Tayler’s final moto in the Girls 11-16 class was scheduled just before RV’s final in his primary class the Senior 40+. Set the alarm, get to the track early. Tayler’s race was delayed slightly with the controversy we reported on in the 250 C class. Heightening the drama a notch or two.
When the race started Jazzmyn got a good hole shot, Tayler was mired in a pack of riders heading to the first turn. Would race three be a repeat of the first two heats? No way, at the end of lap one Tayler, was in second, Jazzmyn third. They held the same positions after lap two. On lap three Jazzmyn passed Tayler the pair swapping positions. Jazzmyn held the second spot through lap five with Tayler just a fraction of a second behind in third.
Close at the Finish
During that fifth lap, smoke began to appear from Jazzmyn’s exhaust. After the sixth lap, the engine was overheating and Jazzmyn dropped to 4th. Tayler surged back into second. If she could just gain the lead and Jazzmyn stayed in 4th the National Championship would be hers. At the finish line, Tayler took second to Korie Steede by the smallest of margins.

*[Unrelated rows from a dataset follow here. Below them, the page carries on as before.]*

DFT results

formula; symmetry; functional; remark; result
orthorhombic F3InOZn; Amm2; r²SCAN+rVV10; or more; "smallest vertical gap to the next band up among states near the conduction band edge 5.00 eV; splitting between the lowest and next conduction bands at the conduction band minimum 5.00 eV"
rhombohedral Be2Ni3O8 (beryllium nickel oxide); R-3m; r²SCAN+U+rVV10; -; "smallest vertical gap to the next band up among states near the conduction band edge 0.26 eV; smallest principal value of the conduction-band effective mass tensor 0.80 m0; electron effective mass in the heaviest direction 1.27 m0; abs(Ec↑ − Ec↓) 0.00 eV; splitting between the lowest and next conduction bands at the conduction band minimum 0.27 eV; smallest energy separation to the next band among states near the valence band maximum 0.00 eV"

{"formula": "Ag3Pt", "sg": "Pm-3m", "case": "Mo substituting for Pt, 25% Mo-doped", "xc": "vdW-DF2", "remark": "doubtful: a missing or small moment may come from starting with too little spin, or none", "density of states within about 0.4 eV of the Fermi level [states/eV per atom]": 0.651, "net spin moment of the cell [μB]": 0.000, "largest spin moment on one atom [μB]": 0.000}
{"formula": "ZnAg4La", "sg": "F-43m", "case": "Zr substituting for La, 1 in every 4 substituted", "xc": "DFT-HSE06", "density of states within about 0.4 eV of the Fermi level [states/eV per atom]": 0.395}
{"formula": "Y3MgC", "sg": "Pm-3m", "case": "neutral missing Mg atom, 40-atom supercell", "xc": "DFT-HSE06", "density of states within about 0.4 eV of the Fermi level [states/eV per atom]": 0.648}
{"formula": "RuCr2", "sg": "Fd-3m", "case": "neutral missing Cr atom, 24-atom supercell", "xc": "r²SCAN-L", "density of states within about 0.4 eV of the Fermi level [states/eV per atom]": 1.000}
{"formula": "SnFe3", "sg": "Fm-3m", "xc": "DFT-r2SCAN", "density of states within about 0.4 eV of the Fermi level [states/eV per atom]": 0.821, "spin polarisation near the Fermi level [%]": -60.01, "elastic constant C11 [GPa]": 86.39, "elastic constant C12 [GPa]": 167.2, "elastic constant C44 [GPa]": 23.77, "largest spin moment on one atom [μB]": 2.791, "observed": "SnFe3 (D0_19, P63/mmc): ordered moment 2.27 μB (for Fe, 77 K)"}
{"formula": "Ni2CoV3Si3", "sg": "P3m1", "case": "As substituting for Si (site 2 of 3), 1 in every 12 substituted", "xc": "WC", "density of states within about 0.4 eV of the Fermi level [states/eV per atom]": 0.806, "spin polarisation near the Fermi level [%]": -2.39, "net spin moment of the cell [μB]": 7.552, "largest spin moment on one atom [μB]": 1.201}
{"formula": "TiTaIr2Co4", "sg": "Pmm2", "xc": "mBEEF", "density of states within about 0.4 eV of the Fermi level [states/eV per atom]": 0.763}
{"formula": "TaZr2Hf2S10", "sg": "P-3m1", "case": "neutral missing S atom (site 5 of 5), 45-atom supercell", "xc": "HSE06+D3(BJ)", "density of states within about 0.4 eV of the Fermi level [states/eV per atom]": 0.308}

monoclinic ZrO<sub>2</sub>, Ti incorporated on the Zr sublattice, charge +1, spin 1/2, about C1 symmetry, nucleus: Zr with 7 O at 2.04 to 2.26 Å, 2.26 Å from the atom with the most spin / DD-PBE0 on HSE06 geometries (remark: hardly checked against measurements for such a metal; a lower, rearranged state exists; the isotropic part lacks core polarization) / Zr-91 spin-dipolar hyperfine constant A<sub>dip</sub> (A∥ = A<sub>iso</sub> + 2A_dip) 0.45 MHz
ordered Hf<sub>0.5</sub>Zr<sub>0.5</sub>O<sub>2</sub> (Pc), H-O pair (H<sub>i</sub>–O<sub>i</sub>), polar orthorhombic phase, Hf and Zr in alternate (001) planes, charge 0, spin 1/2, about C1 symmetry, nucleus: Zr with 7 O at 2.10 to 2.24 Å, 3.6 Å from the atom with the most spin / HSE06 hybrid DFT (remark: this charge is never the stable one; the isotropic part lacks core polarization) / Zr-91 spin-dipolar hyperfine constant A<sub>dip</sub> (A∥ = A<sub>iso</sub> + 2A_dip) -0.92 MHz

Computed values

Crystal; Symmetry; Case; Theory; Remark; Result; measured
CoGe4NiRu2; Cm; (010) face, 3.7 Å film; HSE06; -; computed VBM–CBM gap 0.00 eV; -
Al2Cu3Ti5; P3m1; neutral missing Ti atom (VTi) (site 2 of 5), 40-atom cell, from the pure elements; PBEsol; -; formation energy E_f 1.89 eV; -
Mg4Zn4S5Te3; P3m1; Br substituting for Te (site 3 of 3), 1 in 9; BEEF-vdW; -; "computed maximum bandgap in the neighbourhood of the Fermi energy 0.202 eV; computed E_LUMO − E_HOMO 0.000 eV"; -
Au4Ni; I4/m; (110) face, 8.9 Å film; EAM (force field); -; surface energy σ 1.27 J/m2; -
CaAuGa6; P4/mmm; -; optPBE-vdW; -; mean density of states in a window of roughly ±0.4 eV centred on EF 0.295 states/eV per atom; -
FGeSr; -; (11-20)-oriented film, about 8 Å thick (on the ordered crystal's own axes), with Sn for the outermost Ge; HSEsol; -; computed VBM–CBM gap 0.56 eV; -
HfP2Sr; R3m; neutral interstitial Li atom (Li_i), 28-atom cell, from the pure elements; PBEsol; -; formation energy E_f -0.52 eV; -
BrTl; P63/mmc; (11-20) face, 11.2 Å film; r²SCAN+rVV10+SOC; -; ionisation energy 5.27 eV; -
SnSi5; P3m1; -; BEEF-vdW; -; mean density of states in a window of roughly ±0.4 eV centred on EF 0.102 states/eV per atom; -
Br3InSn; R3c; (11-20) face, 4.0 Å film; PBEsol; -; surface energy σ 0.12 J/m2; -
YCuF6; R-3; Zn substituting for Cu, 1 in 4; r²SCAN+rVV10; -; "total magnetic moment per cell 7 Bohr magnetons; largest local magnetic moment (spin contribution) 1.268 Bohr magnetons"; -
S3SeSnZr; Cm; neutral missing Se atom (VSe), 36-atom cell; rVV10; -; mean density of states in a window of roughly ±0.4 eV centred on EF 0.190 states/eV per atom; -
MgPt2Sn3Sr2; Cm; (010) face, 11.1 Å film; HSE06; doubtful: it includes the strain energy of another functional's geometry; surface energy σ 0.94 J/m2; -
CuScY; P4/nmm; neutral missing Cu atom (VCu), 24-atom cell; BLYP; -; mean density of states in a window of roughly ±0.4 eV centred on EF 1.176 states/eV per atom; -
NbSb4V; Cm; Nb-site Ti (Ti_Nb), 1 in 6; TM; -; mean density of states in a window of roughly ±0.4 eV centred on EF 0.392 states/eV per atom; -
AuY; P21/m; -; SCAN+rVV10; -; V/N 23.2 A^3/atom; AuY (Pm-3m): volume 22.54 Å³/atom (diffraction)
Ca2Pb2S3Te; I4/mmm; -; PBEsol; doubtful; "orientationally averaged electronic relative permittivity εr,∞ 11.34; isotropically averaged refractive index n(λ → ∞) 3.368"; -
Al2SSeTe; Cc; -; MS0; -; V/N 27.7 A^3/atom; -
As2Bi4Po6Se3; C2/m; -; r²SCAN+rVV10; doubtful: it includes the strain energy of another functional's geometry; excess enthalpy over a mechanical mixture of R-3m Po2As2Se and R-3m Po2Bi2Se 10.17 meV atom⁻¹; -
Cd3Mg3S4Te2; Pm; neutral missing Te atom (VTe) (site 1 of 2), 48-atom cell, from the pure elements; HSE06; -; formation energy E_f 2.30 eV; -
InZn12; C2/m; -; HSEsol; -; mean density of states in a window of roughly ±0.4 eV centred on EF 0.293 states/eV per atom; -
SrLa4Se5; I4/mmm; (001) surface, 15.1 Å film; vdW-DF3-opt1; -; mean density of states in a window of roughly ±0.2 eV centred on EF 0.450 states/eV per atom; -
Mg6Pt5Au; P2/m; Sn substituting for Mg (next to 2 Au, 4 Mg and 6 Pt), 1 in 12; r2SCAN; -; mean density of states in a window of roughly ±0.4 eV centred on EF 0.261 states/eV per atom; -
CGe15; P1; neutral interstitial F atom (F_i), 32-atom cell; r2SCAN; -; maximum host-atom displacement 0.033 Å; -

the barium calcium hafnium oxide Ba2CaHf3O9 (Amm2, orthorhombic) was studied in MACE-MPA-0 (machine-learned potential), where its lowest q = 0 optical phonon frequency ν_opt (minus sign if imaginary) equals -122.0 cm-1.
Ca2ZrSnO6 (Pmm2) was studied in SevenNet-l3i5 (machine-learned potential), where its lowest q = 0 optical phonon frequency ν_opt (minus sign if imaginary) equals 32.85 cm-1.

First-principles data

Hf5Se4 (I4/m), (110) surface, 7.3 Å film; HSE06; workfunction: 3.4 eV
tetragonal CoPtZr₄ (P4/mcc), (101) face, 8.3 Å film; r2SCAN; workfunction: 3.6 eV
Sc3Pt2Ag3 (P31m), neutral Ag-on-Pt antisite, 24-atom cell; r2SCAN+SOC; DOS near EF (about ±0.4 eV): 0.557 states/eV per atom
cubic LaPdSi (P2₁3), Y substitutional on La (Y_La), 1 in 8; r2SCAN; ΔE_sub: 0.1 eV
BaSrGe3 (Cmcm), (100) surface, 9.7 Å film; PBEsol; workfunction: 3.2 eV
rhombohedral C₃Hf₄ (R3̄m), (112̄0) face, 8.2 Å film; MS-B86bl; workfunction: 3.1 eV
Sn2Si3C2Ge3 (C2), Al substituting for Sn, 1 in 6; PBEsol; ΔE_sub: -0.4 eV
Ga2Te5 (C2/m), sheet, 1 layer; r2SCAN+D3(BJ); E_vac − E_VBM: 5.1 eV
trigonal AlCu₂ (P3̄m1), (101̄0) face, 14.2 Å film; r2SCAN+D3(BJ)-ATM; theoretical band-gap energy: 0.0 eV
Mg3Zn3S5Se (Cm), (010) surface, 5.9 Å film; LDA; CBM depth below vacuum: 3.5 eV
In3GaTe4 (R-3m), (11-20) surface, 4.3 Å film; HISS; theoretical band-gap energy: 1.2 eV
monoclinic Se₈Sn₂Zr₃ (C2/m), (110) face, 6.7 Å film; PBEsol; specific surface energy: 0.4 J/m2
monoclinic Co₂Ni₃Pt₂ (C2/m), (100) face, 12.0 Å film; PBEsol; specific surface energy: 2.7 J/m2
tetragonal ScV₂ (I4/mmm); SevenNet-l3i5 (machine-learned potential); single-crystal elastic constant C11: 206.4 GPa; single-crystal elastic constant C12: 66.69 GPa; single-crystal elastic constant C13: 107.9 GPa; single-crystal elastic constant C33: 182.2 GPa; single-crystal elastic constant C44: 22.32 GPa
monoclinic Ge₅Si (C2/m), (100) face, 11.9 Å film, hydrogen-capped; HSE06; theoretical minimum vertical band gap: 1.495 eV; surface energy γ relative to the bulk crystal and gas-phase H₂: 0.263 J/m2
Ta5Nb3C2N2 (P3m1), neutral Ta vacancy (site 3 of 5), 48-atom cell, from the pure elements; rMS-RPBEl (remark: doubtful: it includes the strain energy of another functional's geometry); energy of formation: 2.8 eV
orthorhombic ordered In₀.₅Ga₀.₅Se (Pmma), sheet, 2 layers; r2SCAN+D3(BJ); E_vac − E_VBM: 5.8 eV
orthorhombic AlCoNb (Amm2), neutral Al-on-Co antisite (Al_Co) (site 2 of 3), 36-atom cell; HSE06; DOS near EF (about ±0.4 eV): 0.570 states/eV per atom
tetragonal Al₉NbTa₂ (I4/mmm), Pb substitutional on Al (Pb_Al) (site 4 of 4), 1 in 36; SevenNet-l3i5 (machine-learned potential); ΔE_sub: 1.8 eV
triclinic CuO₄Sr (P1̄); HSE06; theoretical minimum vertical band gap: 2.320 eV
hexagonal B₄ScV (P6/mmm), (112̄0) face, 9.1 Å film; OFR2; theoretical band-gap energy: 0.0 eV
orthorhombic Ga₂Y₉Zn (Cmmm); r2SCAN; mean Ga–neighbor distance (8 nearest neighbors): 3.083 Å
monoclinic NbS₄Se₂Sn₂ (C2/m); r2SCAN+D3(BJ); DOS near EF (about ±0.4 eV): 0.280 states/eV per atom
tetragonal Cu₃O₆Sr₂Y (P4/mmm); MACE-MPA-0 (machine-learned potential) (remark: without LO-TO splitting); maximum zone-center phonon frequency (no LO-TO splitting): 633 1/cm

Compound & Symmetry & System & Method & Remark & Result & experiment \\
\hline
rhombohedral CaIn2P2 & R-3m & - & r2SCAN & - & formation energy -0.77 eV/atom & - \\
BeZn2CdSe4 & P-42m & - & r²SCAN+D4 & - & static dielectric constant ε_0 9.3 & - \\
monoclinic CaTiSnO5 & C2/c & - & r2SCAN & - & mean atomic volume 13.3 Å³/atom & - \\
monoclinic GdSnO & C2/m & - & PBEsol & - & magnetic moment 0.00 μB per atom & - \\
Zn4SSe3 & Cm & -1% biaxial strain in the (001) plane & PBEsol & - & static dielectric constant ε_0 9.9 & - \\
Ta3NbAsBi3 & Cm & - & r²SCAN+SOC & - & DOS near E_F (about ±0.2 eV) 0.323 states/eV per atom & - \\
cubic aluminum nitride (AlN) & F-43m & - & LDA & - & mean atomic volume 10.3 Å³/atom & AlN (P63mc): volume 10.43 Å³/atom (diffraction) \\
ScMo2B4 & Immm & - & PBEsol & - & incompressibility 278 GPa & - \\
monoclinic molybdenum tetraphosphide (MoP4) & C2/m & - & LDA & - & mean atomic volume 15.8 Å³/atom & - \\
orthorhombic Ag5Li & Pmmm & - & PBEsol & - & DOS near E_F (about ±0.2 eV) 0.262 states/eV per atom; G_H 28.70 GPa; VRH Young's modulus 78.21 GPa; VRH Poisson's ratio 0.363; polycrystalline longitudinal sound velocity 3.789 km/s; polycrystalline transverse sound velocity 1.759 km/s & - \\
NbPd2Al & P4/mmm & at 4 GPa & PBEsol & - & lowest Γ-point phonon frequency excluding acoustic modes (imaginary reported as negative) 121.5 cm-1 & - \\
tetragonal Zr4SiSn & I422 & - & HSE06 & doubtful: it includes the strain energy of another functional's geometry & formation energy -0.66 eV/atom & - \\
hexagonal NbWGe & P-62m & - & r2SCAN & - & ρ 12.05 g/cm³; mean NN distance 2.605 Å; length of lattice vector a 7.052 Å; cell length c 3.353 Å; average nearest-neighbor distance at the 13-coordinate Nb site 2.942 Å & - \\
orthorhombic AlInO2Cl2 & Pmm2 & - & r²SCAN+D3(BJ) & - & formation energy -2.09 eV/atom & - \\
rhombohedral zirconium disulfide (ZrS2) & R-3m & under biaxial strain of -1% in the (0001) plane & HSE06+D3(BJ) & without LO-TO splitting & top zone-centre optical mode 380 cm-1 & unstrained ZrS2 (P-3m1): highest zone-centre phonon 335 cm⁻¹ (Raman at room temperature) \\
antiperovskite Sr3SnO & Pm-3m & under biaxial strain of -1.2% in the (001) plane & r2SCAN & - & mean atomic volume 26.8 Å³/atom & - \\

Pulling into the tent next to the podium, Tayler turned around and looked for Jazzmyn. Number 46 was nowhere in sight. Jazzmyn’s engine had expired and she was unable to finish the moto. While I may be a motocross novice, I am pretty good with math. Tayler was the Girls 11-16 National Champion. Mom Bree had just gotten confirmation and the celebration was on. Sadly the DNF dropped Jazzmyn out of the top 10, she finished 11th overall. One spot out of award recognition.
Thanks to Ryan, Bree, Tayler, and Jace for sharing their Loretta Lynn experience with me. The fact that Tayler was able to pull off a fairytale finish in her classes final moto made it all the more special.